* WHAT YOU NEED TO DO *
According to the excerpted passage, what are the "new wars" products of?

* EXCERPTED PASSAGE *

Spread of technology and the scientific community, diffusion of methods of coercion and of counter-insurgency, privatisation and eventual breakdown of the state, and the sinister air of virtual reality, all have played their role in universalising terror, mass murder, and in the manufacture of global silence over such genocides accompanied by selective protests. Clearly we are witnessing the eclipse of a sense of responsibility, a decrease of the area of shame, and a rise of values that are good on pride and not on shame. The demise of ideology, we often forget, brings in the demise of the moral community also, howsoever the presence of such moral community might have conveyed at some time a sense of freedom-less-ness. In this era of virtual reality characterized by a lack of territorial constraints and mass public pressure, concentration of attack has ushered in revolution in "military affairs" - sophisticated electronic and psychological warfare as shown in Kosovo - which has not been lived up to its claims of targeted annihilation, but certainly successful to a significant extent in manufacturing global silence. They have ushered in revolution in terror-methods also as evinced in the attacks on the Manhattan. The "new wars" that we witness are products of globalisation, which they in turn advance. We can advance three theses here.

 

First, the civil wars of mutual claims of recognition and determination have done away with every sense of responsibility, restoration of trust, and a just reconciliation of claims. Precisely because old territorial forms of political living (territorial units such as a state, county, province, autonomous republics in a multi-national state, nation-state) are considered inadequate or irrelevant by the political classes in many parts of the world, that the grab is up for new forms of territory as a matter of life and death struggle in the politics of recognition and determination. In this sense, new wars do not signify banal geopolitics.

* INPUT DATA *
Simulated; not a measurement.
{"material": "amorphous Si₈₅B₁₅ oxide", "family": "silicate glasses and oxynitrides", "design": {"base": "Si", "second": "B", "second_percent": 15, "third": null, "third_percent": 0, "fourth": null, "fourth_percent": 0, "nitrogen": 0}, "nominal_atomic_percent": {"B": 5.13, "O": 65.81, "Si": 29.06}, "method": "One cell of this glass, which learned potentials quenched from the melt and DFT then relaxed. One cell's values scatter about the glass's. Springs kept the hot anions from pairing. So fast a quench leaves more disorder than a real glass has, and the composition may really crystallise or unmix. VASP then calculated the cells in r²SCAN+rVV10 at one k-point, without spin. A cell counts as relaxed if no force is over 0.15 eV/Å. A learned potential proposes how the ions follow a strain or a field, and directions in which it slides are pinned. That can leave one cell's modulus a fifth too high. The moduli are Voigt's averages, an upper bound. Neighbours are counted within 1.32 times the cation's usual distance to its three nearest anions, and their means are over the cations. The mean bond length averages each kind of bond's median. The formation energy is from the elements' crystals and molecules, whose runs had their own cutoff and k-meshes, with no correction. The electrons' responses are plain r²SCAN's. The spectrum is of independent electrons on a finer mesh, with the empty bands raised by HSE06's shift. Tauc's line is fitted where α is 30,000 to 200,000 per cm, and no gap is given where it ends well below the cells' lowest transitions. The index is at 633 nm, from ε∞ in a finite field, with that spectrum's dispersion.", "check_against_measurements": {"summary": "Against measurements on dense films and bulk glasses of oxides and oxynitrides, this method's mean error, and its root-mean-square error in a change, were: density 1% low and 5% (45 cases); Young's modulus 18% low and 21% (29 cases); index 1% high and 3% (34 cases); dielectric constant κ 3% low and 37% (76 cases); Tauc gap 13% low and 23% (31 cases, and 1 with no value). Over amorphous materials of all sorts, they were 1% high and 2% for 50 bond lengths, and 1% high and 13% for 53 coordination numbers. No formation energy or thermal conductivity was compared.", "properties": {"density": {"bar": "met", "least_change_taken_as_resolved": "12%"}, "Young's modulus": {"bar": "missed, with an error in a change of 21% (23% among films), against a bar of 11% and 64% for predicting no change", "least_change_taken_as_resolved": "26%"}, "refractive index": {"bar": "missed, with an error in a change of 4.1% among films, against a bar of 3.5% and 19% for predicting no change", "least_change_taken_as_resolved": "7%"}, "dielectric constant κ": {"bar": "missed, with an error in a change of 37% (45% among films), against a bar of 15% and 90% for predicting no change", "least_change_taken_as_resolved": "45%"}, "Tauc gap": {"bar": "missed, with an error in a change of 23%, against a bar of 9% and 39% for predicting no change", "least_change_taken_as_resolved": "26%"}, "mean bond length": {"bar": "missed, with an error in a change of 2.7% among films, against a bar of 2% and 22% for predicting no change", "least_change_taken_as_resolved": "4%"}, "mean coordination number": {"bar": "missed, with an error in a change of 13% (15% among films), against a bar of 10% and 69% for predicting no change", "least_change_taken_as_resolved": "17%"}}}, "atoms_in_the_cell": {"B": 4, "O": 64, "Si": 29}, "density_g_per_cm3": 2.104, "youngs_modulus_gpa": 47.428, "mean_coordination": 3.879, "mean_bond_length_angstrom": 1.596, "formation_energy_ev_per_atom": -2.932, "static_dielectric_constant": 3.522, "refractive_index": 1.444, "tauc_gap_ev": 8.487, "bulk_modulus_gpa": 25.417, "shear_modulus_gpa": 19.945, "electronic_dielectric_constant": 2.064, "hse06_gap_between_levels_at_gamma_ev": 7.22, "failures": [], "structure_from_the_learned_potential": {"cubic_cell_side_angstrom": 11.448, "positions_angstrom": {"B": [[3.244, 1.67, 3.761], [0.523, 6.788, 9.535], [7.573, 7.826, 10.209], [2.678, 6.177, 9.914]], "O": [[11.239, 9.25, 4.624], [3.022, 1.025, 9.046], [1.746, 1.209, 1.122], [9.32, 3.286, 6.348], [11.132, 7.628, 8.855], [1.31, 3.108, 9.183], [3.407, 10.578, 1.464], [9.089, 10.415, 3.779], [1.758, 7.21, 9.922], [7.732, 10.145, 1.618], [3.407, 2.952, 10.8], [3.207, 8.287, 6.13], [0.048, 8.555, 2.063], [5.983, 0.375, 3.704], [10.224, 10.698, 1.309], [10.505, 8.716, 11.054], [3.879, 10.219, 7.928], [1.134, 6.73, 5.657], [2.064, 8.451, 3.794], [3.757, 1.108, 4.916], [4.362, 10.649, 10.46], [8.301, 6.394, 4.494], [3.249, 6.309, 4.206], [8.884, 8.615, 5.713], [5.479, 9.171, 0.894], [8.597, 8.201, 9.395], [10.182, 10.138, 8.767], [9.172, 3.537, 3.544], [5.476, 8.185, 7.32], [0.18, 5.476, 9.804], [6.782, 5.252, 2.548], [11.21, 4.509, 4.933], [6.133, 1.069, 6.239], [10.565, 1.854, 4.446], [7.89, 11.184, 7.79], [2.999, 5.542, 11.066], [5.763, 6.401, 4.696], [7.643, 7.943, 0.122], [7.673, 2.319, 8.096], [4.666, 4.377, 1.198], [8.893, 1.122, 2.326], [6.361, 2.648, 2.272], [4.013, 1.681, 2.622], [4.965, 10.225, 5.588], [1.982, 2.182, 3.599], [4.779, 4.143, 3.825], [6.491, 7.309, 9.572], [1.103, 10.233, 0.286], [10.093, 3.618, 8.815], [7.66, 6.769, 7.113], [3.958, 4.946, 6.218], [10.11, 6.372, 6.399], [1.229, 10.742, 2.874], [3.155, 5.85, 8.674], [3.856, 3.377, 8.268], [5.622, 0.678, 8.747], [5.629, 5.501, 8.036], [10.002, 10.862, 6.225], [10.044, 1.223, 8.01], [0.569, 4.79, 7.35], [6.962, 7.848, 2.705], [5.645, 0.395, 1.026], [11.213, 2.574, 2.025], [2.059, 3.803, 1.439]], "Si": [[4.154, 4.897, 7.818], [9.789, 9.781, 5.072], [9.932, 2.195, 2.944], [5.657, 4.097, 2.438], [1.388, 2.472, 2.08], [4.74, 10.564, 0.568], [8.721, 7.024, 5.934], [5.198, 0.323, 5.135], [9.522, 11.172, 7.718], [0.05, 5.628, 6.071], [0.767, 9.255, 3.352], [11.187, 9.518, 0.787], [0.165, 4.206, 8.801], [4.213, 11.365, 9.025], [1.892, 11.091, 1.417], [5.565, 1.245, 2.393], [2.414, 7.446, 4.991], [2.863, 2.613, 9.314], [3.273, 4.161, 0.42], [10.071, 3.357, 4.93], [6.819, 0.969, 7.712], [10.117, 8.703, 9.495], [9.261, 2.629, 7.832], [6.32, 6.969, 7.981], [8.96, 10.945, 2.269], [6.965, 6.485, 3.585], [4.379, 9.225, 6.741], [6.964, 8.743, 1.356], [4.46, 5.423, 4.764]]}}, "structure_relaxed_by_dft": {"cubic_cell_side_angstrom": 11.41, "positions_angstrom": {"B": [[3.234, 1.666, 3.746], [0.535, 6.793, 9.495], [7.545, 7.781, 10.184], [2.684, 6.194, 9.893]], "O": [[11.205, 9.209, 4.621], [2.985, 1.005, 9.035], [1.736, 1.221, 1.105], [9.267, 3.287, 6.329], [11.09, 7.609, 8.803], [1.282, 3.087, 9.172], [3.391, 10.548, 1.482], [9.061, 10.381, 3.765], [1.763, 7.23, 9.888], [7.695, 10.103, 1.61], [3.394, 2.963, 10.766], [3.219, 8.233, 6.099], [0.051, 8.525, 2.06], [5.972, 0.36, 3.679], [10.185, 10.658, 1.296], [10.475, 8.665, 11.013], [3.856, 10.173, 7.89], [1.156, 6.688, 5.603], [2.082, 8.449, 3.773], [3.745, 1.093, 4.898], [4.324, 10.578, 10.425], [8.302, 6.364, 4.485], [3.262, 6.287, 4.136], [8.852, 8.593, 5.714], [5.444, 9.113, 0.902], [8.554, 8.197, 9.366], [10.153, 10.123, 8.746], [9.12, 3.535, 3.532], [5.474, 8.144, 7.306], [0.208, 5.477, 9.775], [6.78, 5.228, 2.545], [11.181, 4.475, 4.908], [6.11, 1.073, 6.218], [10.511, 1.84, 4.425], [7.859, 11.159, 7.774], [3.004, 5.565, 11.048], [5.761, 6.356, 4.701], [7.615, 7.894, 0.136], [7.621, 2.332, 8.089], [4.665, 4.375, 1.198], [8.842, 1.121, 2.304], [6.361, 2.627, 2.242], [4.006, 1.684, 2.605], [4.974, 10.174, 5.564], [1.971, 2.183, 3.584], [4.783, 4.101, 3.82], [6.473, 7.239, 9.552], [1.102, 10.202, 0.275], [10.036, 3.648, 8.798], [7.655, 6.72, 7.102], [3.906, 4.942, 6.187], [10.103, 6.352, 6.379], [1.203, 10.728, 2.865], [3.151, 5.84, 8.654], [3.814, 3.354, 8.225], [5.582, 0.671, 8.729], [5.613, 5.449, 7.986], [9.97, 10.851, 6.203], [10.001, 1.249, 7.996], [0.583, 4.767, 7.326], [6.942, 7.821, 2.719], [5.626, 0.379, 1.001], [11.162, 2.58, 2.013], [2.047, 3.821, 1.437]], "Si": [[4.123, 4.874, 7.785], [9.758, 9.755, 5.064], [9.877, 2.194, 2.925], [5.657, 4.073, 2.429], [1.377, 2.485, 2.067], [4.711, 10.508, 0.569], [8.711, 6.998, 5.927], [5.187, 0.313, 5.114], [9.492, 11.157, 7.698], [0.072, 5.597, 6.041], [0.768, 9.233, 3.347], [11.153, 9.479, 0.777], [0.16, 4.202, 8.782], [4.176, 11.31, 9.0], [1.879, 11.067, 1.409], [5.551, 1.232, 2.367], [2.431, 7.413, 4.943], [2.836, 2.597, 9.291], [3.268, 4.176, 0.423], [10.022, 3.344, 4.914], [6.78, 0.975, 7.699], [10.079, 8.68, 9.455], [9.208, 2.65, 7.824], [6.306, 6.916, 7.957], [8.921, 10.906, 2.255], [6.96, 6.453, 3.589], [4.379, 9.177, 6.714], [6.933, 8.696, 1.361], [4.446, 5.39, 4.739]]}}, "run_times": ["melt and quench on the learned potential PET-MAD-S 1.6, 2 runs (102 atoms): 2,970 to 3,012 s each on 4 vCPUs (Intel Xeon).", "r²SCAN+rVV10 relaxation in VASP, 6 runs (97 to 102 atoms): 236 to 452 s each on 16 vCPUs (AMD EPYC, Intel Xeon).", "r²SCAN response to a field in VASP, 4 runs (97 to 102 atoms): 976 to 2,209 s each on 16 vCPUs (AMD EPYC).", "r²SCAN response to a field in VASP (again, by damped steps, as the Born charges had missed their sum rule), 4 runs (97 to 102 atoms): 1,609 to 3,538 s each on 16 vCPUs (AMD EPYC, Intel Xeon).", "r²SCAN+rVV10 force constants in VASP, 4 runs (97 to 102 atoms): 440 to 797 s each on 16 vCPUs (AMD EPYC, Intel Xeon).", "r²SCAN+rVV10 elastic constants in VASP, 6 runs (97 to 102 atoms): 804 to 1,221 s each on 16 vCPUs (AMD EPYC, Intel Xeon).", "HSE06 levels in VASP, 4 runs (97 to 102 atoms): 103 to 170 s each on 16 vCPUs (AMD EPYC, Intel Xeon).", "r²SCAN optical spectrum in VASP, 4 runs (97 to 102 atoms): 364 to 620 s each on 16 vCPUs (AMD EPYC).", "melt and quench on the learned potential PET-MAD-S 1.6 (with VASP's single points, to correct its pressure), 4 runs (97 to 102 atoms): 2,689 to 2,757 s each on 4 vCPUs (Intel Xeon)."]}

* TASK ANSWER *
Globalisation.